Acoustic modeling using a two-level decision tree in a...

Data processing: speech signal processing – linguistics – language – Speech signal processing – Recognition

Reexamination Certificate

Rate now

  [ 0.00 ] – not rated yet Voters 0   Comments 0

Details

C704S256000

Reexamination Certificate

active

06789063

ABSTRACT:

BACKGROUND OF THE INVENTION
1. Technical Field of the Invention
The present invention relates to speech recognition and, more particularly, to a speech recognition system with a two-level decision tree.
2. Background Art
In large vocabulary continuous speech recognition systems, context-dependent phones, typically triphones, and continuous density HMM models are often used to get high accuracy acoustic models.

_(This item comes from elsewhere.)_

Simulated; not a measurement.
{"material": "amorphous Ge₂₅As₁₅Te₆₀", "nominal_atomic_percent": {"As": 15.0, "Ge": 25.0, "Te": 60.0}, "how_its_cells_were_made": "A learned potential (a NEP) cooled 6 melts of about 100 atoms (starting temperature 1200 K) at 0.7 K/ps, under 0.3 GPa, and another, PET-MAD, annealed them. VASP, in r²SCAN+rVV10 without spin, then relaxed each glass's atoms and volume at 0 K. The melts were cooled under a load, which was chosen to bring six trial glasses near their measured densities. So fast a quench leaves more disorder than a real glass has, and the composition may really crystallise or unmix.", "cell": "Number 3 of 6. One cell's values scatter about the glass's.", "atoms_in_the_cell": {"As": 14, "Ge": 24, "Te": 58}, "structure": {"method": "A learned potential's quench, last relaxed in r²SCAN+rVV10 by our DFT code.", "cubic_cell_side_angstrom": 14.651, "positions_angstrom": {"As": [[6.43, 1.7, 5.06], [1.35, 5.93, 7.67], [12.52, 10.4, 0.53], [2.18, 2.39, 1.18], [3.19, 13.64, 14.58], [9.31, 7.03, 4.67], [6.49, 2.96, 7.22], [10.01, 9.06, 5.94], [0.24, 9.89, 7.68], [12.29, 8.06, 14.44], [11.61, 13.45, 11.15], [1.86, 0.94, 13.74], [7.12, 8.49, 9.49], [4.05, 1.16, 2.17]], "Ge": [[4.82, 10.28, 13.49], [3.95, 8.89, 8.82], [14.22, 7.56, 8.26], [0.35, 3.05, 4.86], [7.93, 10.54, 6.16], [13.46, 12.86, 12.75], [13.21, 13.28, 7.28], [11.59, 2.1, 3.32], [0.9, 13.97, 7.97], [3.89, 1.95, 12.57], [8.02, 8.97, 11.78], [10.82, 12.52, 4.12], [2.79, 0.38, 5.02], [6.77, 11.83, 3.71], [7.12, 7.84, 3.84], [11.05, 4.72, 0.12], [2.17, 6.06, 9.97], [13.25, 5.81, 3.41], [13.06, 0.81, 10.99], [13.71, 5.72, 12.2], [11.77, 4.24, 12.47], [8.3, 5.96, 6.67], [4.93, 9.81, 1.32], [10.32, 4.3, 10.32]], "Te": [[5.94, 2.3, 0.77], [13.13, 2.13, 13.23], [13.01, 3.77, 1.59], [14.46, 7.66, 1.39], [7.04, 11.26, 12.59], [9.02, 1.8, 10.63], [9.24, 13.08, 6.09], [0.86, 4.14, 11.16], [7.43, 13.83, 1.98], [9.09, 3.47, 7.03], [4.23, 2.85, 4.23], [3.05, 12.0, 12.47], [4.63, 5.23, 10.29], [1.23, 5.3, 3.94], [10.56, 9.54, 11.96], [11.21, 0.28, 7.71], [5.92, 0.31, 12.78], [1.91, 8.59, 10.67], [4.96, 13.76, 10.39], [0.95, 6.11, 13.95], [4.58, 7.87, 12.44], [4.12, 11.65, 2.97], [14.08, 9.37, 5.19], [4.46, 4.12, 13.95], [2.72, 7.87, 6.6], [9.21, 3.4, 3.3], [5.69, 8.98, 5.69], [1.54, 1.82, 6.93], [12.6, 7.24, 6.17], [9.33, 7.3, 8.7], [1.29, 12.61, 1.47], [12.62, 11.01, 8.5], [4.03, 11.42, 7.88], [6.96, 14.57, 8.46], [14.08, 10.38, 13.04], [10.21, 11.3, 14.22], [7.51, 9.72, 1.96], [0.57, 13.9, 11.09], [3.72, 7.57, 2.07], [10.67, 9.99, 3.52], [12.51, 3.6, 5.44], [7.56, 10.98, 8.77], [5.96, 6.02, 2.36], [10.33, 7.01, 1.13], [12.95, 2.24, 8.85], [9.09, 3.12, 0.54], [7.99, 4.14, 11.77], [13.65, 13.94, 0.51], [4.01, 2.54, 9.99], [7.15, 7.13, 13.39], [10.2, 13.71, 1.81], [1.93, 12.26, 6.1], [9.67, 14.4, 12.6], [5.35, 14.17, 6.18], [13.31, 13.1, 4.64], [12.68, 7.27, 10.33], [5.78, 5.47, 6.45], [0.65, 1.11, 3.07]]}}, "density": {"method": "The volume that VASP's r²SCAN+rVV10 gave after the learned potential's quench.", "known_error": "It was about 4% under the measured density in 32 chalcogenide glasses and films.", "g_per_cm3": 5.38}, "thermal_conductivity": {"method": "Calculated by the harmonic theory of Allen and Feldman, in r²SCAN+rVV10 without spin, by our plane-wave PAW DFT code. That relaxed the cell's atoms again at its volume, to 0.003 eV/Å, and found its force constants by perturbation theory, at 300 eV and Γ. They were interpolated to 4×4×4 wavevectors. The long-ranged forces of the Born charges are left out in this cell, where the filled and empty levels at that k-point, which may be a defect's, lie within 0.5 eV, and the levels there are smeared by 0.05 eV. A mode's diffusivity sums its couplings to the others by the heat flux, and we gave that sum's delta function a Gaussian's standard deviation of 0.31 meV, which is four spacings of the lower half of the modes. The modes have Bose–Einstein statistics, and the structure is frozen at every temperature. Anharmonicity, the long free paths of sound waves, any electrons' heat and a film's interfaces are left out.", "known_error": "It usually reads low, and it failed its check on changes. For about 35 chalcogenide glasses and films at room temperature, it gave a median of about 0.75 of the measured value, and 0.6 to 1.15 for eight in ten. Most bulk selenides read about 0.7, as did Ge₂Sb₂Te₅, the best-measured film, while one laboratory's films and two Te-rich glasses mostly read high. It followed the changes among bulk Ge–Ga–Se glasses, but among like tellurides it did worse than assuming none. Other temperatures are unchecked, and many such glasses soften or crystallise below 600 K.", "at_300_k_w_per_m_k": 0.134, "along_x_y_and_z_at_300_k_w_per_m_k": [0.13, 0.136, 0.136], "by_temperature_w_per_m_k": {"100 K": 0.126, "150 K": 0.131, "200 K": 0.132, "250 K": 0.133, "300 K": 0.134, "400 K": 0.134, "500 K": 0.134, "600 K": 0.135}}, "run_times": ["r²SCAN+rVV10 relaxation, perturbation theory and Allen–Feldman sums in our DFT code (96 atoms): 1,056 s on 16 vCPUs (AMD EPYC)."]}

The huge number of triphones and multivariate Gaussian mixture distributions results in too many parameters in a system. It is a problem to maintain a good balance between the model complexity and the number of parameters that can be robustly estimated from the limited training data. The use of phonetic decision trees provides a good solution to this problem. It has two advantages over the bottom-up based approaches. First, by incorporating the phonetic knowledge of the target language into the tree, it can synthesize unseen models or contexts, which do not appear in the training data but occur during recognition. Second, the splitting procedure of decision trees provides a way of maintaining the model complexity and the number of parameters to be robustly estimated.
A phonetic decision tree is a type of classification and regression tree (CART). In decision-tree based acoustic modeling, phonetic decision trees are constructed either for each phone model or for each HMM state of each phone. Since the state-based approach provides a more detailed level of sharing and outperforms the model-based approach, the state-based approach is widely used. The phonetic decision tree is a binary tree in which a yes-no question about the phonetic context is attached to each node. An example question is “Is the phone on the right of the current phone a vowel?” A set of states can be recursively partitioned into subsets according to the answers to the questions at each node when traversing the tree from the root node to its leaf nodes. All states that reach the same leaf nodes are considered similar and are clustered together. The question set can be either manually pre-defined using linguistic and phonetic knowledge of the language, or automatically generated.
The tree construction is a top-down data driven process based on a one-step greedy tree growing algorithm. The goodness-of-split criterion is based on maximum likelihood (ML) of the training data. Initially all corresponding HMM states of all triphones that share the same basic phone are pooled in the root node and the log-likelihood of the training data is calculated based on the assumption that all the states in the node are tied. This node is then split into two by the question that gives the maximum increase in log-likelihood of the training data when partitioning the states in the node. This process is repeated until the increase falls below a threshold. To ensure that each leaf node has sufficient training data to robustly estimate the state, a minimum data count for the leaf node is also applied.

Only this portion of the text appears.